20th Sunday in Ordinary Time, August 18, 2019 : Setting the earth on Fire
The first words Jesus blurts out in today’s Gospel are: “I have come to set the earth on fire, and how I wish it were already blazing.” Wow! I don’t often think of Jesus as a drama person, he’s normally much more subtle, talking, touching and healing people one by one and usually out of sight from the crowds. But, if you noticed, Jesus is saying this only to the disciples, I presume in a quiet setting. So, just what is this fire that Jesus wants to set?

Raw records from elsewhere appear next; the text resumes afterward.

# Simulated properties of NaZn2AsSe, polymorph F1 (part 2 of 3)

The nominal charges in NaZn2AsSe are Na +1, Zn +2, As -3 and Se -2. A structure search gave the polymorphs and their orderings their names. “The learned potential” is the interatomic potential of that search. PET-MAD and PET-OMat are open learned potentials, and are named wherever they're used. Our DFT code, like VASP, is a plane-wave DFT code. These logs supplement a report on the compound, whose other calculations supply the inputs that aren't derived here.

## Optical properties of NaZn2AsSe in polymorph F1

Values are weighted means over 3 orderings of this polymorph, ordering S4 (P-3m1) (60%), ordering S2 (P3m1) (13%) and ordering F1-1 (C2/m) (12%), which together stand for 85% of its weight at 300 K. Each one's share includes the orderings that it stands for, which have no DFT of their own.

### Ordering S4 (P-3m1)

#### Set-up

The cell has 10 atoms, and these vectors in Å, which fix the axes x, y and z and all fractional coordinates: a₁ = (4.1008, 0.0000, 0.0000); a₂ = (-2.0504, 3.5514, 0.0000); a₃ = (0.0000, 0.0000, 14.4611). The ground state is that of r²SCAN+rVV10 in VASP, at 600 eV on a 7×7×2 mesh, with 104 valence electrons.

This little scene in the life of Jesus displays so boldly the fire in his soul. But he says: “I want to set the earth of fire.” When we think of setting the earth on fire, at least when I think of setting the earth on fire, the first image that came to my mind was the horrific fires we had just one year ago that burned Paradise California to the ground; destroyed homes and businesses all over California. Is this the kind of fire Jesus wants to set? A destructive fire that makes people homeless, divides families; this is hinted at at the end of the Gospel today? Does Jesus want to divide and conquer, setting people against one another? This is literally what the Gospel tells us: “I have come, not for peace but division.”
Well, a literal interpretation of the text would lead us to this conclusion; but it just doesn’t make any sense. In the last part of the Gospel Luke is simply relating what he observed: that individuals and families were dividing between those Jews who didn’t believe and the ones who did believe that Jesus was the promised Messiah. I have experienced this myself when bringing some people into the Church. Families, or parents, who were dead set against their son or daughter becoming a Catholic. They felt it was a repudiation of all they had taught them, a slap in the face for the way they brought them up, because of the other’s passion to follow what they believed to be their calling. So, this Gospel story not only happened 2,000 years ago — it's happening right now.
I’ve seen this Gospel played out in my office when I was at West Virginia University, when students would come to me saying their parents wanted them to be doctors, or lawyers, and all they wanted to do was to act, dance, or play in a symphony. I’ve seen dreams and passions die right before my very eyes because their parents just could not accept it, cutting them off financially and sometime physically because of their dreams.
I think this is what Jesus is getting at, and even what St. Luke is getting at in writing this story. Don’t kill the dream. Don’t kill the passion in others or even in ourselves. I suspect that many of us here today have experienced such deaths, in others and in ourselves.
Jesus says, “I have come so that you may have life and have it to the full.” Jesus comes into our life so we might live passionately. He wants us to live, and to live our faith in him passionately. Jesus is bringing a peace than can only be experienced by living passionately. We need to live passionately for others.
Immigrants at our borders need us to live passionately for them. Kids in schools, shoppers at Walmart, party-goers at nightclubs need us to live passionately for them by enacting common sense gun laws. There was an article in the Washington Post this week about the success in selling bulletproof backpacks for kids. What have we become? We are not living the Gospel as passionately as we need to.
We, hopefully, passionately pray here, so that we can passionately live — out there.